If you’re in search of a plant that will fill your house with flowers, then the Brazil philodendron probably isn’t for you. While philodendrons are flowering plants, it can take them over 15 years to mature and actually bloom!

Still, the Brazil philodendron will beautify your home with its extensive foliage, which is why it’s one of the most popular houseplants out there.

Just keep in mind that caring for philodendrons can be tricky when it comes to watering. Their huge leaves may lead you to believe that they need plenty of water to thrive, but in reality, this isn’t the case at all.

Philodendrons only need to be watered once a week in the summer and even less often in the winter and fall.
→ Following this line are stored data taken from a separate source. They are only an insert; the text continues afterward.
Predictions of a model fitted to DFT for real and hypothetical materials (not calculations).

C in hcp Co at 400 K by ML-r2SCAN => free energy of segregation to grain boundaries -0.58 eV
Pt host with Bi solute at T = 700 K by ML-r2SCAN => free energy of segregation to grain boundaries -0.69 eV
Ni host with Mo solute at T = 550 K by ML-r2SCAN => free energy of segregation to grain boundaries -0.28 eV
Mg in Mo at 850 K by ML-r2SCAN => free energy of segregation to grain boundaries -0.49 eV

Approximate values from a learned model for materials that may not exist

Calculations on Rh7Pd12 (space group P-1) with ML-DFT (r2SCAN) yield a K of 202 GPa.
With ML-DFT (r2SCAN), we obtain for Sc6As4P3 (space group C2/m) a K of 86 GPa.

- potassium silicide (KSi) (space group P$\bar{4}$3n): ML-r²SCAN elastic constant C$_{44}$ 10.1 GPa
Estimates, from a fitted model

For each compound: ML-estimated electrical resistivity [μΩ cm]; ML-estimated average volume per atom [Å³/atom]
HfCuP₂: 70 15.71
CeRh2Al2C: 80 15.60
GeCu₂: 13 13.33
Ti₆Pd₁₆Ge₇: 230 15.03
HfSbS: 90 21.3
CeCo₂B₂C: 50 11.09
TiNbZrHfC₄: 50 11.81
P42/mnm EuPd4P2: 100 16.53
Fe₃PtN: 110 11.67
Eu₀.₈Sm₀.₂CoAs₂: 180 19.50
TbSn2Rh2: 44 19.95
BaCdSi: 150 29.3
BaNi₄: 61 16.03
I-4 Hf3Sb: 190 21.6
Mg(FeB)2: 100 10.03
F-43m EuRu2: 74 18.30
Im3̄m V₀.₉₈Mn₀.₀₂: 28 13.77
Bi₃Re₃Ge₁₁: 110 19.28
P-1 Pr4B3C4: 77 15.40
Nb5S4: 110 16.95
MoPd₃: 26 14.58
GdPd₂As₂: 48 18.09
YZnCu4: 21 15.00
Ta₃Si: 100 16.65
CoIr₂B₂: 72 10.33
Pr₅H₃: 100 22.9
N4NbPTiZr: 120 11.17
Yb₂Pt: 50 26.1
EuMnAsO: 900 18.57
Pr2CuO: 90 21.2
ScGeMo₀.₀₈Au₀.₉₂: 90 18.20
Ni₁.₈₈Rh₀.₁₂As: 90 12.57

An Al_Si center in tetragonal Ga₂MgN₄Si (No. 121) was studied in ML-r²SCAN with HSE06 band edges (remark: further charges may be stable), where its transition level above valence band (0/-1) equals 0.86 eV.
Within ML-r²SCAN with HSE06 band edges, a Mg_Al center in orthorhombic Al₄Mg₂O₁₈Si₅ (No. 66) (remark: further charges may be stable) is found to have a transition level above valence band (0/-1) of 2.09 eV.
Within ML-r²SCAN with HSE06 band edges, Sn vacancy in SnGeO3 (C2/c) (remark: further charges may be stable) is found to have a transition level above valence band (0/-1) of 0.46 eV.
Within ML-r²SCAN with HSE06 band edges, a N_O center in tetragonal GeO₅Sr₃ (No. 130) (remark: further charges may be stable) is found to have a transition level above valence band (0/-1) of 1.48 eV.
{"compound": "Ta3Pb electrode on a-Al2O3", "method": "ML-DFT-r2SCAN", "remark": "a learned potential made the glass; this method failed a lab check", "effective work function [eV]": 4.25}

{"compound": "tetragonal Mo₅Nb₃Ta₂ (110)", "space_group": "P4/mmm", "method": "ML-r²SCAN", "WF [eV]": 4.57}
{"compound": "Au2SnF8", "space_group": "P-1", "method": "ML-HSE", "estimated band gap [eV]": 3.25}
{"compound": "rhombohedral RbHoS₂ (101̄4) with a trigonal BeF₂ (101̄0) overlayer", "method": "ML-r2SCAN+rVV10 with HSE06 band edges", "remark": "4f levels left out", "ΔE_v (BeF₂ relative to RbHoS₂) [eV]": -5.57}
{"compound": "tetragonal HfNi₂O₄", "space_group": "I4₁/amd", "system": "nickel antisite on the hafnium site (Ni_Hf)", "method": "ML-DD-RSH-CAM", "remark": "further charges may be stable", "(-1/0) thermodynamic transition level above the valence band edge [eV]": 1.58}
{"compound": "rhombohedral MnGeF₆", "space_group": "R3̄", "method": "ML-r²SCAN", "shear modulus μ [GPa]": 24.5}
{"compound": "LaIr5 on AlGaAs2(110)", "method": "ML-r2SCAN with HSE06 band edges", "remark": "this method failed a lab check", "E_c − E_F at the interface [eV]": 0.83}
{"compound": "Nb (110) coating on Sn-terminated CaSnO₃ (010)", "method": "ML-r2SCAN+rVV10 with HSE06 band edges", "E_c − E_F at the interface [eV]": 0.61}
{"compound": "orthorhombic NbSi", "space_group": "Immm", "method": "ML-r²SCAN", "shear modulus μ [GPa]": 102}
{"compound": "tetragonal WAgNbBa₃N₆", "space_group": "I4̄2d", "method": "ML-r²SCAN", "remark": "without LO-TO splitting", "highest optical phonon frequency at Γ [cm⁻¹]": 925}
{"compound": "amorphous yttrium scandium aluminum oxide (Y₀.₄₂Sc₀.₂₉Al₀.₂₉O₁.₅)", "method": "ML-r²SCAN", "remark": "a learned potential made the glass", "formation energy [eV atom⁻¹]": -3.47}
{"compound": "amorphous Ge-Se-Te (31 at.% Se and 10 at.% Te, balance Ge)", "method": "ML-r2SCAN with HSE06's shift", "remark": "a learned potential made the glass; this method failed a lab check", "estimated Tauc band gap [eV]": 0.49}
{"compound": "Sr8Ga6Ag5Sn9Ir6", "space_group": "Cm", "system": "(001) surface", "method": "ML-r²SCAN", "WF [eV]": 3.31}
{"compound": "Ti3VCo2O", "space_group": "Fd-3m", "system": "(111) surface", "method": "ML-r²SCAN", "WF [eV]": 3.63}
{"compound": "CsPaCl14", "space_group": "P1", "method": "ML-HSE", "estimated band gap [eV]": 3.22}
{"compound": "P42/mnm RuO2(110) on F-43m InAs(100)", "method": "ML-r2SCAN+rVV10 with HSE06 band edges", "remark": "this method failed a lab check", "E_c − E_F at the interface [eV]": -0.03}
{"compound": "orthorhombic NiCaO₂", "space_group": "Pna2₁", "system": "oxygen vacancy (V_O)", "method": "ML-HSE", "remark": "further charges may be stable", "(0/+1) thermodynamic transition level above the valence band edge [eV]": 1.54}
Machine-learning estimates for known or invented materials

K₂BiNbO₆ in P23, No. 195 | ML-r2SCAN+U (remark: without LO-TO splitting) | top optical phonon 802 cm-1
Ba5Bi2O2 in Ima2, (011) surface, from the bulk band edges | ML-hybrid DFT (HSE06) | ionization energy 2.85 eV
CoH₂₅C₂₃SN₁₂ in P2₁, No. 4, vacant N site (Va_N) | ML-r2SCAN+rVV10 with HSE06 band edges (remark: further charges may be stable) | transition level above valence band (0/-1) 2.62 eV
non-crystalline Hf₁₂.₁Sn₉.₆In₇.₅Al₆.₄O₆₄.₃ | ML-r2SCAN+rVV10 (remark: a learned potential made the glass) | Young's modulus 134 GPa
La₂YMg₃Ag₃S₉ in Pnma, No. 62, (110) surface | ML-r2SCAN+rVV10 | ionization energy 5.51 eV
non-crystalline Hf₂₆.₃Ti₅.₄La₂O₆₆.₃ | ML-r2SCAN with HSE06's shift (remark: a learned potential made the glass; this method failed a lab check) | predicted Tauc gap 4.38 eV
Hf₃Mn₃Nb₂B₁₆ in Pmc2₁, No. 26 | ML-DFT (PBEsol) | phonon-limited resistivity at 300 K 35.3 μΩ cm
P6/mmm YGa2(10-11) on R-3m TlBiS2(01-12) | ML-r2SCAN+rVV10 with HSE06 band edges (remark: this method failed a lab check) | electron barrier -0.37 eV
La₄Al₁₁Si in Pmmm, No. 47 | ML-DFT (r2SCAN) | plasma frequency 3.48 eV
NaInSnF6 in P42nm, (110) surface | ML-DFT (r2SCAN) | ionization energy 6.75 eV
MgZn8GeO10 in P42/mmc, (110) surface, from the bulk band edges | ML-hybrid DFT (HSE06) | ionization energy 5.16 eV
monolayer WSe2 on AuAl2(111) | ML-r2SCAN+rVV10 | unrelaxed work of separation 0.49 J/m²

ML-r2SCAN predicts that Al15YEr4(0001) (R-3m, #166) has a surface energy σ of 1.32 J m⁻².
ML-r2SCAN gives the (015) surface of NbFe2Ag2Pt5 (Imm2) a surface energy σ of 1.74 J m⁻².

Q: What does ML-r²SCAN+rVV10 give for CoAl (110) on top of V-terminated 211 MAX-type V2AlC (0001) (remark: this method failed a lab check)?
A: The ideal work of separation (W_sep) is 4.99 J/m^2.

Task: estimate the ML-r²SCAN+rVV10 result for Li (110) on top of Co-terminated FeSi-type CoSi (111) (remark: this method failed a lab check).
Answer: ideal work of separation (W_sep) 2.42 J/m^2

Task: estimate the ML-r²SCAN+rVV10 result for Au(111) on VC(110) (rock salt structure) (remark: this method failed a lab check).
Answer: ideal work of separation (W_sep) 2.70 J/m^2

Q: What does ML-r²SCAN+rVV10 give for CuAu(101) on LaB6(111) (calcium hexaboride structure) (remark: this method failed a lab check)?
A: The ideal work of separation (W_sep) is 1.77 J/m^2.

Task: estimate the ML-r²SCAN+rVV10 result for Bi(0001) on CaF2(111) (fluorite structure) (remark: this method failed a lab check).
Answer: ideal work of separation (W_sep) 0.20 J/m^2

Q: What does ML-r²SCAN+rVV10 give for Ir (001) on top of V-terminated aluminium diboride-type VB2 (0001) (remark: this method failed a lab check)?
A: The ideal work of separation (W_sep) is 6.59 J/m^2.

Task: estimate the ML-r²SCAN+rVV10 result for NiAl (110) on top of TiSi2 (010) (C54 type) (remark: this method failed a lab check).
Answer: ideal work of separation (W_sep) 2.88 J/m^2

Task: estimate the ML-r²SCAN+rVV10 result for Ag (001) on top of spinel-type ZnAl2O4 (001) (remark: this method failed a lab check).
Answer: ideal work of separation (W_sep) 0.75 J/m^2

Q: What does ML-r²SCAN+rVV10 give for TiN(001) on BiOCl(001) (matlockite structure) (remark: this method failed a lab check)?
A: The ideal work of separation (W_sep) is 0.47 J/m^2.

Q: What does ML-r²SCAN+rVV10 give for Co (0001) on top of TiAl-terminated antiperovskite-type Ti3AlC (111) (remark: this method failed a lab check)?
A: The ideal work of separation (W_sep) is 4.93 J/m^2.

Task: estimate the ML-r²SCAN+rVV10 result for RuAl (110) on top of Fe2P-type Pd2Si (10−11) (remark: this method failed a lab check).
Answer: ideal work of separation (W_sep) 3.18 J/m^2

Q: What does ML-r²SCAN+rVV10 give for Pd (111) on top of CuAl2-type Ni2B (101) (remark: this method failed a lab check)?
A: The ideal work of separation (W_sep) is 4.07 J/m^2.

# Approximate values from a learned model for real and hypothetical materials (not first-principles results)

* TaON(100) on an InP(111)A substrate, lattice match 3: ML-r²SCAN+rVV10 interfacial dipole 0.48 eV
* YPd3(111) on a Si(111) substrate: ML-r²SCAN+rVV10 interfacial dipole -0.76 eV
* RuSb2(110) on an InP(110) substrate: ML-r²SCAN+rVV10 interfacial dipole -0.28 eV
* Mo3Ge(100) on a ZnCN2(110) substrate: ML-r²SCAN+rVV10 interfacial dipole -0.92 eV
* Im-3m Nb(110) on F-43m SiGe(110): ML-r²SCAN+rVV10 interfacial dipole -0.14 eV
* CsH(100) on a CdZnTe2(001) [zincblende (100)] substrate: ML-r²SCAN+rVV10 interfacial dipole -2.50 eV
* Fm-3m TiC(100) on R-3m NaN3(01-12): ML-r²SCAN+rVV10 interfacial dipole 1.12 eV
* LaYO3(110) on a BaSe3(001) substrate: ML-r²SCAN+rVV10 interfacial dipole -1.99 eV
* RbDyS2(0001) on an AlInAs2(100) [zincblende (110)] substrate: ML-r²SCAN+rVV10 interfacial dipole -2.35 eV
* SiC(110) [F-43m] on a Ba2OTe(001) substrate: ML-r²SCAN+rVV10 interfacial dipole 2.00 eV
* P42/mnm TiO2(110) on Cmce BaB2Se6(001): ML-r²SCAN+rVV10 interfacial dipole 0.02 eV
* HfSi2(021) on a CeO2(110) substrate: ML-r²SCAN+rVV10 interfacial dipole 1.63 eV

formula  symmetry  method  effective mass of conduction electrons within the a–b plane [m_0]
Na2SrTa2O7  I4/mmm  ML-r2SCAN  0.29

Estimates, from a fitted model

For each compound: ML-estimated optical dielectric constant; ML-estimated bulk modulus [GPa]; ML-estimated enthalpy of formation [eV/atom]; ML-estimated static dielectric constant
Gd0.22Zr0.78O1.9 is 4.6 169 -3.8 23
Eu3Ge3S17SiV4 is 6.9 48.7 -1.2 13
Mn7TaO12 is 6.3 173 -2.2 18
Cs6Mn3O10Sr is 3.6 43.2 -2.0 11
CaCl8Cu3 is 3.5 20.4 -1.3 5.7
S4Se5Zn9 is 5.6 71 -1.0 9
CaBaGaO4 is 3.5 98 -2.8 15
Pb1.83Mg0.19Nb1.81O6.39 is 5.7 89 -2.3 80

Q: What does ML-r2SCAN give for MgScCo6PtC in P4mm?
A: The ρλ figure of merit along the worst transport axis is 27 ×10⁻¹⁶ Ω m².

Q: What does ML-r2SCAN+rVV10 give for La2PtZnPr in P21/m?
A: The ρλ figure of merit along the worst transport axis is 29 ×10⁻¹⁶ Ω m².

Q: What does ML-r2SCAN give for YAl3Ag10Pd8 in Cmcm?
A: The ρλ figure of merit along the worst transport axis is 23 ×10⁻¹⁶ Ω m².

Task: estimate the ML-r2SCAN+rVV10 result for Zr₆In₂Ge₃Bi₄ in P6₃/mmc, No. 194.
Answer: ρλ figure of merit along the worst transport axis 54 ×10⁻¹⁶ Ω m²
Estimates, from a fitted model

For each compound: ML-estimated highest phonon frequency [cm⁻¹]; ML-estimated thermal conductivity κ [W/mK]; ML-estimated average volume per atom [Å³]
LiS2 523 2.91 17.83
ZnFeB5O10 1301 8.0 8.76
Nb2Mo2C3 711 21.3 11.70
Sr3YSb3O12 785 1.72 13.44
HfC0.06N0.94 558 51 11.44
RuCu2O4 668 4.63 10.59
CuSn2I 182 4.65 28.9
NaAgO2 564 5.9 12.81
O9P2Zn4 1156 3.22 12.51
Gd4Mg5Al6 300 16.9 22.4
Sb5AuO12 836 7.0 12.55
Sr5Pt2O9 636 2.38 14.27
Eu0.96Fe3.99Ni0.01Sb11.94 252 1.77 22.5
Ge0.76Sn0.24 275 8.3 25.1
Ba0.1Pb0.9S 158 0.83 26.8
RbAg4Se3 (P4/mmm) 187 0.351 24.4
GdFe3(BS3)4 (R32) 867 2.36 17.75
AuF2 546 2.11 14.83
FeBi2O4 629 1.93 15.49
At the ML-r2SCAN with HSE06's shift level, a-Zr0.87Y0.13O0.988N0.632 (remark: a learned potential made the glass; this method failed a lab check) shows an estimated Tauc gap of 3.2 eV. At the ML-r2SCAN with HSE06's shift level, a-Zr22Ta9Se40S29 (remark: a learned potential made the glass; this method failed a lab check) shows an estimated Tauc gap of 2.0 eV. According to ML-r2SCAN with HSE06's shift, amorphous Ti91Fe9 oxide (remark: a learned potential made the glass; this method failed a lab check) has an estimated Tauc gap of 3.9 eV. According to ML-r2SCAN with HSE06's shift, a-(SiO2)0.93(HfO2)0.07 (remark: a learned potential made the glass; this method failed a lab check) has an estimated Tauc gap of 6.9 eV. At the ML-r2SCAN with HSE06's shift level, a-Zr9As4Te18Se69 (remark: a learned potential made the glass; this method failed a lab check) shows an estimated Tauc gap of 1.1 eV. According to ML-r2SCAN with HSE06's shift, amorphous Si62Ca30B8 oxynitride with 8% N (remark: a learned potential made the glass; this method failed a lab check) has an estimated Tauc gap of 6.1 eV. At the ML-r2SCAN with HSE06's shift level, a-GeO0.8N0.8 (remark: a learned potential made the glass; this method failed a lab check) shows an estimated Tauc gap of 3.2 eV. At the ML-r2SCAN with HSE06's shift level, a-(TiO2)0.592(Ta2O5)0.282(Al2O3)0.127 (remark: a learned potential made the glass; this method failed a lab check) shows an estimated Tauc gap of 4.3 eV. According to ML-r2SCAN with HSE06's shift, a-(Al2O3)0.226(GeO2)0.403(SiO2)0.34(La2O3)0.031 (remark: a learned potential made the glass; this method failed a lab check) has an estimated Tauc gap of 5.4 eV. At the ML-r2SCAN with HSE06's shift level, a-Al27P40S33 (remark: a learned potential made the glass; this method failed a lab check) shows an estimated Tauc gap of 2.2 eV. At the ML-r2SCAN with HSE06's shift level, amorphous Si69Ti22B9 oxide (remark: a learned potential made the glass; this method failed a lab check) shows an estimated Tauc gap of 5.0 eV. According to ML-r2SCAN with HSE06's shift, a-Ge36As23Se41 (remark: a learned potential made the glass; this method failed a lab check) has an estimated Tauc gap of 1.0 eV.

However, philodendrons do require a high humidity level and a significant amount of indirect sunlight. This is because they come from the same type of natural habitat as Boston ferns.

You’ll want to have them in 60-70% humidity and provide an average of five hours of sunlight per day.

The Takeaway

There’s a wide range of houseplants that start with B. From the herbaceous banana plant to the colorful flowering begonia, you’ll have plenty of options to bring home.

If you’re looking to add a more exotic dimension to your home’s aesthetic, you can go for the bird’s nest fern or the burro’s tail. These plants will surely turn any visitor’s head with their unique foliage!

On the other hand, you can opt for the more conventional choice and grow a couple of Boston ferns to enjoy the added air purification benefits.

So, what are you waiting for? Hop into your car and go to your local florist to pick the latest addition to your home garden collection!